Although these training speeds seem ridiculous, training your own hobby-networks quickly turns out to be quite in reach. Using Amazon’s AWS you can rent compute instances, where the best instance you can get gives you 8 very powerful NVIDIA Tesla V100 GPUS. To put this in comparison: most programmers are happy to run their deep learning algorithm on a NVIDIA 1080 GPU, with 0.355 64-bit tera-FLOPS (Floating Point Operations Per Second). A Tesla V100 has 7-7.8 64-bit TFLOPS (https://www.microway.com/knowledge-center-articles/comparison-of-nvidia-geforce-gpus-and-nvidia-tesla-gpus/). If scaling your training to this more powerful GPU does not give you the speedup you wanted, you can have 8 of them on one AWS instance, and you can also spin up multiple instances of these computers and train your network on all of them at the same time.
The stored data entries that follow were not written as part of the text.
Relaxed structures from a DFT study of Ir(C2H4) adsorbed on Si-terminated IrSi(011) (axes b < a < c)

They can include metastable forms and reference structures, such as a clean host or a free molecule. Learned potentials proposed many of the starting structures, and made any amorphous part.

A slab (C2H4Ir49Si48), relaxed in rev-vdW-DF2 with the first 48 atoms held:
103
Lattice="13.176 0 0 -5.5698 11.9409 0 0 0 25" pbc="T T F"
Si 6.923 2.416 6
Si -0.296 2.818 6
Si 2.237 5.401 6
Si 8.194 5.803 6
Si -2.449 8.386 6
Si 3.507 8.788 6
Si 6.04 11.371 6
Si -1.179 11.774 6
Ir 0.398 0.6 6.788
Ir 4.62 2.107 6.788
Ir 8.888 3.585 6.788
Ir -0.066 5.092 6.788
Ir 4.201 6.571 6.788
Ir 8.423 8.078 6.788
Ir -0.485 9.556 6.788
Ir 3.737 11.063 6.788
Ir 6.696 0.194 7.05
Ir 10.963 1.672 7.05
Ir 2.009 3.179 7.05
Ir 6.277 4.657 7.05
Ir -2.677 6.164 7.05
Ir 1.59 7.643 7.05
Ir 5.812 9.15 7.05
Ir -3.096 10.628 7.05
Si 2.703 0.961 7.837
Si 8.66 1.364 7.837
Si 11.193 3.947 7.837
Si 3.973 4.349 7.837
Si 6.506 6.932 7.837
Si -0.713 7.334 7.837
Si 1.82 9.917 7.837
Si 7.777 10.319 7.837
Si 12.434 0.724 8.916
Si 5.215 1.126 8.916
Si 7.747 3.709 8.916
Si 0.528 4.111 8.916
Si 3.061 6.694 8.916
Si 9.018 7.096 8.916
Si -1.625 9.68 8.916
Si 4.331 10.082 8.916
Ir 10.131 0.415 9.704
Ir 1.222 1.894 9.704
Ir 5.444 3.401 9.704
Ir 9.712 4.879 9.704
Ir 0.758 6.386 9.704
Ir 5.025 7.864 9.704
Ir -3.929 9.371 9.704
Ir 0.339 10.849 9.704
Ir 7.523 1.506 9.909
Ir -1.377 2.973 9.912
Ir 2.844 4.493 9.918
Ir 7.112 5.948 9.915
Ir -1.85 7.477 9.906
Ir 2.421 8.942 9.914
Ir 6.642 10.473 9.885
Ir -2.267 11.927 9.922
Si 3.509 2.273 10.742
Si 9.508 2.643 10.744
Si -1.168 5.255 10.734
Si 7.336 8.248 10.654
Si 0.124 8.622 10.745
Si 2.626 11.226 10.733
Si 4.815 5.632 10.774
Si -4.55 11.591 10.761
Si 0.107 2.135 11.882
Si 6.128 2.499 11.887
Si 8.588 5.086 11.87
Si 1.463 5.48 11.887
Si 3.894 8.083 11.895
Si -3.273 8.47 11.897
Si -0.807 11.089 11.888
Si 5.242 11.454 11.853
Ir 5.943 9.22 12.393
Ir -2.529 6.243 12.549
Ir 6.834 0.277 12.57
Ir 10.979 1.841 12.599
Ir 2.158 3.264 12.598
Ir 6.273 4.826 12.609
Ir 1.592 7.819 12.595
Ir -3.11 10.78 12.647
Ir 7.959 7.259 12.664
Ir 4.185 1.339 12.799
Ir 8.372 2.869 12.807
Ir -0.488 4.326 12.797
Ir -1.019 8.845 12.805
Ir 3.303 10.294 12.794
Ir 7.467 11.82 12.801
Ir 3.691 5.882 12.85
Si 9.094 0.628 13.41
Si 1.845 1.04 13.422
Si 4.41 3.618 13.432
Si 10.353 4.037 13.413
Si -0.286 6.606 13.407
Si 0.964 10.011 13.409
Si 5.683 7.031 13.537
Si 8.157 9.56 13.506
Ir 6.666 8.556 14.998
H 7.361 6.416 16.545
C 7.677 7.463 16.526
H 8.759 7.603 16.466
C 6.845 8.473 17.088
H 5.887 8.204 17.546
H 7.287 9.399 17.473

A slab (C2H4Ir49Si48), relaxed in rev-vdW-DF2 with the first 48 atoms held:
103
Lattice="13.176 0 0 -5.5698 11.9409 0 0 0 25" pbc="T T F"
Si 6.923 2.416 6
Si -0.296 2.818 6
Si 2.237 5.401 6
Si 8.194 5.803 6
Si -2.449 8.386 6
Si 3.507 8.788 6
Si 6.04 11.371 6
Si -1.179 11.774 6
Ir 0.398 0.6 6.788
Ir 4.62 2.107 6.788
Ir 8.888 3.585 6.788
Ir -0.066 5.092 6.788
Ir 4.201 6.571 6.788
Ir 8.423 8.078 6.788
Ir -0.485 9.556 6.788
Ir 3.737 11.063 6.788
Ir 6.696 0.194 7.05
Ir 10.963 1.672 7.05
Ir 2.009 3.179 7.05
Ir 6.277 4.657 7.05
Ir -2.677 6.164 7.05
Ir 1.59 7.643 7.05
Ir 5.812 9.15 7.05
Ir -3.096 10.628 7.05
Si 2.703 0.961 7.837
Si 8.66 1.364 7.837
Si 11.193 3.947 7.837
Si 3.973 4.349 7.837
Si 6.506 6.932 7.837
Si -0.713 7.334 7.837
Si 1.82 9.917 7.837
Si 7.777 10.319 7.837
Si 12.434 0.724 8.916
Si 5.215 1.126 8.916
Si 7.747 3.709 8.916
Si 0.528 4.111 8.916
Si 3.061 6.694 8.916
Si 9.018 7.096 8.916
Si -1.625 9.68 8.916
Si 4.331 10.082 8.916
Ir 10.131 0.415 9.704
Ir 1.222 1.894 9.704
Ir 5.444 3.401 9.704
Ir 9.712 4.879 9.704
Ir 0.758 6.386 9.704
Ir 5.025 7.864 9.704
Ir -3.929 9.371 9.704
Ir 0.339 10.849 9.704
Ir 7.533 1.511 9.932
Ir -1.374 2.979 9.918
Ir 2.839 4.484 9.915
Ir 7.115 5.965 9.917
Ir -1.825 7.501 9.941
Ir 2.431 8.957 9.918
Ir 6.64 10.459 9.909
Ir -2.273 11.921 9.923
Si -1.172 5.262 10.747
Si 4.819 5.638 10.744
Si 7.311 8.247 10.746
Si 3.522 2.262 10.771
Si 9.519 2.653 10.751
Si 0.161 8.628 10.765
Si 2.63 11.236 10.758
Si -4.567 11.611 10.753
Si -0.8 11.117 11.792
Si 0.118 2.153 11.884
Si 6.136 2.52 11.873
Si 8.611 5.14 11.88
Si 1.456 5.482 11.881
Si 3.918 8.118 11.873
Si -3.261 8.482 11.867
Si 5.278 11.484 11.885
Ir 6.816 0.301 12.568
Ir 10.986 1.862 12.613
Ir 2.181 3.279 12.603
Ir 6.302 4.85 12.594
Ir -2.518 6.27 12.6
Ir 1.595 7.829 12.61
Ir 5.968 9.262 12.591
Ir -3.075 10.789 12.701
Ir 8.379 2.895 12.8
Ir -0.48 4.337 12.808
Ir 3.69 5.88 12.803
Ir 8.001 7.325 12.805
Ir -1.061 8.863 12.788
Ir 3.329 10.31 12.81
Ir 7.514 11.85 12.828
Ir 4.214 1.389 12.915
Si 9.088 0.651 13.423
Si 10.351 4.061 13.419
Si -0.276 6.625 13.414
Si 5.665 7.047 13.421
Si 1.859 1.091 13.45
Si 4.431 3.669 13.453
Si 8.204 9.595 13.47
Si 1.184 9.879 13.682
Ir -0.71 11.027 14.284
H 6.522 0.7 15.785
H 4.081 1.241 15.859
C 0.233 11.859 16.042
C 4.415 0.221 16.06
H 0.627 11.066 16.682
H -1.841 11.568 16.673

A slab (C2H4Ir49Si48), relaxed in rev-vdW-DF2 with the first 48 atoms held:
103
Lattice="13.176 0 0 -5.5698 11.9409 0 0 0 25" pbc="T T F"
Si 6.923 2.416 6
Si -0.296 2.818 6
Si 2.237 5.401 6
Si 8.194 5.803 6
Si -2.449 8.386 6
Si 3.507 8.788 6
Si 6.04 11.371 6
Si -1.179 11.774 6
Ir 0.398 0.6 6.788
Ir 4.62 2.107 6.788
Ir 8.888 3.585 6.788
Ir -0.066 5.092 6.788
Ir 4.201 6.571 6.788
Ir 8.423 8.078 6.788
Ir -0.485 9.556 6.788
Ir 3.737 11.063 6.788
Ir 6.696 0.194 7.05
Ir 10.963 1.672 7.05
Ir 2.009 3.179 7.05
Ir 6.277 4.657 7.05
Ir -2.677 6.164 7.05
Ir 1.59 7.643 7.05
Ir 5.812 9.15 7.05
Ir -3.096 10.628 7.05
Si 2.703 0.961 7.837
Si 8.66 1.364 7.837
Si 11.193 3.947 7.837
Si 3.973 4.349 7.837
Si 6.506 6.932 7.837
Si -0.713 7.334 7.837
Si 1.82 9.917 7.837
Si 7.777 10.319 7.837
Si 12.434 0.724 8.916
Si 5.215 1.126 8.916
Si 7.747 3.709 8.916
Si 0.528 4.111 8.916
Si 3.061 6.694 8.916
Si 9.018 7.096 8.916
Si -1.625 9.68 8.916
Si 4.331 10.082 8.916
Ir 10.131 0.415 9.704
Ir 1.222 1.894 9.704
Ir 5.444 3.401 9.704
Ir 9.712 4.879 9.704
Ir 0.758 6.386 9.704
Ir 5.025 7.864 9.704
Ir -3.929 9.371 9.704
Ir 0.339 10.849 9.704
Ir 7.527 1.5 9.917
Ir -1.374 2.983 9.92
Ir 2.858 4.512 9.934
Ir 7.121 5.979 9.924
Ir -1.846 7.478 9.914
Ir 2.423 8.94 9.927
Ir 6.642 10.459 9.926
Ir -2.256 11.937 9.917
Si 3.521 2.274 10.749
Si 9.507 2.654 10.754
Si -1.183 5.265 10.752
Si 4.852 5.645 10.766
Si 7.292 8.267 10.785
Si 0.124 8.629 10.757
Si 2.642 11.219 10.786
Si -4.543 11.607 10.751
Si 3.919 8.141 11.78
Si 0.123 2.16 11.888
Si 6.153 2.522 11.885
Si 8.612 5.153 11.873
Si 1.422 5.494 11.854
Si -3.204 8.507 11.886
Si -0.749 11.124 11.888
Si 5.266 11.5 11.877
Ir 6.881 0.319 12.606
Ir 10.997 1.887 12.61
Ir 2.166 3.274 12.585
Ir 6.291 4.869 12.611
Ir -2.513 6.297 12.603
Ir -3.058 10.825 12.613
Ir 1.626 7.808 12.671
Ir 5.954 9.323 12.657
Ir 4.223 1.369 12.813
Ir 8.385 2.918 12.815
Ir -0.48 4.356 12.813
Ir 3.607 5.831 12.759
Ir 8.016 7.339 12.817
Ir -0.959 8.881 12.837
Ir 7.508 11.862 12.805
Ir 3.35 10.376 12.947
Si 1.874 1.081 13.418
Si 4.418 3.655 13.431
Si 10.357 4.085 13.429
Si 8.221 9.621 13.43
Si 9.124 0.709 13.463
Si -0.268 6.628 13.465
Si 0.995 10.06 13.455
Si 5.863 6.916 13.736
Ir 3.995 8.061 14.234
C 3.345 7.726 16.235
C 4.054 8.972 16.171
H 3.497 9.913 16.207
H 2.252 7.728 16.285
H 5.069 9.043 16.567
H 3.81 6.85 16.694

A slab (C2H4Ir49Si48), relaxed in rev-vdW-DF2 with the first 48 atoms held:
103
Lattice="13.176 0 0 -5.5698 11.9409 0 0 0 25" pbc="T T F"
Si 6.923 2.416 6
Si -0.296 2.818 6
Si 2.237 5.401 6
Si 8.194 5.803 6
Si -2.449 8.386 6
Si 3.507 8.788 6
Si 6.04 11.371 6
Si -1.179 11.774 6
Ir 0.398 0.6 6.788
Ir 4.62 2.107 6.788
Ir 8.888 3.585 6.788
Ir -0.066 5.092 6.788
Ir 4.201 6.571 6.788
Ir 8.423 8.078 6.788
Ir -0.485 9.556 6.788
Ir 3.737 11.063 6.788
Ir 6.696 0.194 7.05
Ir 10.963 1.672 7.05
Ir 2.009 3.179 7.05
Ir 6.277 4.657 7.05
Ir -2.677 6.164 7.05
Ir 1.59 7.643 7.05
Ir 5.812 9.15 7.05
Ir -3.096 10.628 7.05
Si 2.703 0.961 7.837
Si 8.66 1.364 7.837
Si 11.193 3.947 7.837
Si 3.973 4.349 7.837
Si 6.506 6.932 7.837
Si -0.713 7.334 7.837
Si 1.82 9.917 7.837
Si 7.777 10.319 7.837
Si 12.434 0.724 8.916
Si 5.215 1.126 8.916
Si 7.747 3.709 8.916
Si 0.528 4.111 8.916
Si 3.061 6.694 8.916
Si 9.018 7.096 8.916
Si -1.625 9.68 8.916
Si 4.331 10.082 8.916
Ir 10.131 0.415 9.704
Ir 1.222 1.894 9.704
Ir 5.444 3.401 9.704
Ir 9.712 4.879 9.704
Ir 0.758 6.386 9.704
Ir 5.025 7.864 9.704
Ir -3.929 9.371 9.704
Ir 0.339 10.849 9.704
Ir -1.37 2.985 9.919
Ir 2.837 4.489 9.908
Ir 7.106 5.963 9.919
Ir -1.844 7.477 9.928
Ir 2.428 8.946 9.914
Ir 6.641 10.456 9.911
Ir -2.261 11.935 9.918
Ir 7.555 1.534 9.952
Si 3.501 2.273 10.741
Si 0.144 8.62 10.748
Si 2.642 11.225 10.738
Si -4.56 11.608 10.746
Si 9.547 2.654 10.77
Si -1.174 5.266 10.762
Si 4.799 5.648 10.751
Si 7.321 8.234 10.776
Si 6.083 2.48 11.847
Si 8.587 5.136 11.783
Si 0.098 2.14 11.878
Si 1.478 5.514 11.881
Si 3.926 8.13 11.889
Si -3.252 8.473 11.887
Si -0.782 11.095 11.881
Si 5.252 11.475 11.89
Ir 6.84 0.27 12.568
Ir 10.954 1.89 12.644
Ir 2.161 3.284 12.58
Ir 6.288 4.806 12.623
Ir -2.538 6.273 12.617
Ir 1.619 7.836 12.611
Ir 5.991 9.252 12.597
Ir -3.088 10.809 12.594
Ir 4.188 1.346 12.808
Ir 8.259 2.854 12.754
Ir -0.454 4.339 12.808
Ir 3.709 5.888 12.838
Ir -1.002 8.856 12.791
Ir 3.329 10.319 12.804
Ir 7.482 11.849 12.807
Ir 8.001 7.311 12.937
Si 9.083 0.665 13.45
Si 1.852 1.071 13.422
Si 4.384 3.63 13.437
Si -0.274 6.624 13.414
Si 0.976 10.021 13.418
Si 5.67 7.052 13.459
Si 8.224 9.618 13.453
Si 10.522 4.003 13.599
Ir 8.605 5.034 14.302
H 6.964 3.348 15.727
C 7.571 4.224 15.972
H 9.42 3.079 16.142
C 8.971 4.074 16.203
H 7.022 5.03 16.471
H 9.506 4.769 16.858

A slab (C2H4Ir49Si48), relaxed in rev-vdW-DF2 with the first 48 atoms held:
103
Lattice="13.176 0 0 -5.5698 11.9409 0 0 0 25" pbc="T T F"
Si 6.923 2.416 6
Si -0.296 2.818 6
Si 2.237 5.401 6
Si 8.194 5.803 6
Si -2.449 8.386 6
Si 3.507 8.788 6
Si 6.04 11.371 6
Si -1.179 11.774 6
Ir 0.398 0.6 6.788
Ir 4.62 2.107 6.788
Ir 8.888 3.585 6.788
Ir -0.066 5.092 6.788
Ir 4.201 6.571 6.788
Ir 8.423 8.078 6.788
Ir -0.485 9.556 6.788
Ir 3.737 11.063 6.788
Ir 6.696 0.194 7.05
Ir 10.963 1.672 7.05
Ir 2.009 3.179 7.05
Ir 6.277 4.657 7.05
Ir -2.677 6.164 7.05
Ir 1.59 7.643 7.05
Ir 5.812 9.15 7.05
Ir -3.096 10.628 7.05
Si 2.703 0.961 7.837
Si 8.66 1.364 7.837
Si 11.193 3.947 7.837
Si 3.973 4.349 7.837
Si 6.506 6.932 7.837
Si -0.713 7.334 7.837
Si 1.82 9.917 7.837
Si 7.777 10.319 7.837
Si 12.434 0.724 8.916
Si 5.215 1.126 8.916
Si 7.747 3.709 8.916
Si 0.528 4.111 8.916
Si 3.061 6.694 8.916
Si 9.018 7.096 8.916
Si -1.625 9.68 8.916
Si 4.331 10.082 8.916
Ir 10.131 0.415 9.704
Ir 1.222 1.894 9.704
Ir 5.444 3.401 9.704
Ir 9.712 4.879 9.704
Ir 0.758 6.386 9.704
Ir 5.025 7.864 9.704
Ir -3.929 9.371 9.704
Ir 0.339 10.849 9.704
Ir 7.532 1.511 9.931
Ir -1.378 2.981 9.949
Ir 2.843 4.492 9.922
Ir 7.112 5.96 9.907
Ir -1.849 7.483 9.917
Ir 2.439 8.992 9.95
Ir 6.637 10.448 9.908
Ir -2.255 11.934 9.904
Si 3.517 2.271 10.749
Si -1.182 5.274 10.74
Si 4.828 5.628 10.748
Si 7.346 8.228 10.743
Si 0.13 8.63 10.743
Si -4.541 11.597 10.729
Si 9.528 2.634 10.79
Si 2.608 11.265 10.794
Si 5.266 11.45 11.739
Si 0.132 2.144 11.878
Si 6.159 2.49 11.883
Si 8.609 5.137 11.888
Si 1.458 5.484 11.886
Si 3.898 8.073 11.853
Si -3.277 8.501 11.944
Si -0.755 11.103 11.888
Ir 2.173 3.27 12.6
Ir 6.31 4.837 12.589
Ir -2.529 6.265 12.598
Ir 1.605 7.827 12.598
Ir 5.936 9.219 12.561
Ir -3.083 10.819 12.564
Ir 6.891 0.277 12.679
Ir 11.036 1.785 12.7
Ir 4.218 1.345 12.805
Ir 8.396 2.876 12.835
Ir -0.493 4.325 12.783
Ir 3.695 5.868 12.809
Ir 7.999 7.338 12.811
Ir -1.005 8.862 12.799
Ir 3.364 10.236 12.814
Ir 7.53 11.846 12.824
Si 1.885 1.049 13.449
Si 4.436 3.621 13.421
Si 10.368 4.034 13.423
Si -0.269 6.611 13.404
Si 5.678 7.019 13.44
Si 0.993 10.001 13.434
Si 8.183 9.623 13.702
Si 8.918 0.772 13.813
Ir 5.267 11.403 14.182
C 7.78 9.832 15.564
C 6.485 10.663 15.721
H 7.665 8.839 16.027
H -4.548 10.333 16.059
H 6.686 11.627 16.23
H 5.723 10.117 16.311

Training on an amazon-provided computer is easy, and Amazon already provided an excellent image you want to use: the deep learning AMI(https://aws.amazon.com/machine-learning/amis/). Their deep learning AMI guide has lots of interesting information and tutorials, and I recommend to check it out and read through the relevant parts: https://docs.amazonaws.cn/en_us/dlami/latest/devguide/dlami-dg.pdf. The pdf is quite big (251 pages), and that the tutorial “TensorFlow with Horovod” is the interesting one.
Horovod (https://github.com/horovod/horovod) is a framework produced by Uber which is able to scale deep learning over multiple computers. Horovod is also what was used to train imagenet with 256 GPUS in only 3 minutes.
https://aws.amazon.com/blogs/machine-learning/scalable-multi-node-training-with-tensorflow/
Tutorial
To start scaling your machine-learning algorithm across instances you first login to your AWS console (https://console.aws.amazon.com/ec2/home) and click the Lauch Instance button.
First you select the deep learning AMI I talked about before.
Next you can select the specific instance you want to have. You can find an overview of the GPU instances and their capabilities here: https://docs.aws.amazon.com/dlami/latest/devguide/gpu.html. Note that having more GPUS will speed up your training, but will also be more expensive. I recommend trying to start with one GPU and trying to fully use that one. Once you can do that try to fill 4-8 GPUs to their full capacity. Once you finished that you can move on to the final challenge: scale your training across multiple machines.
As a side-note: not every Amazon region has the same instances, and some regions have more compute available than others. If your preference is not available you can always go to another region. Make sure your data is in the same region though.
Next you can configure the instance details. I case you are interested in scaling your machine learning algorithm across multiple instances this is the moment where you can select how many instances, and where you have to add them to a placement group.
Next steps involve selecting how much storage you want on your instances, and tags you might want to add. This is purely dependent on how you want to use your instances.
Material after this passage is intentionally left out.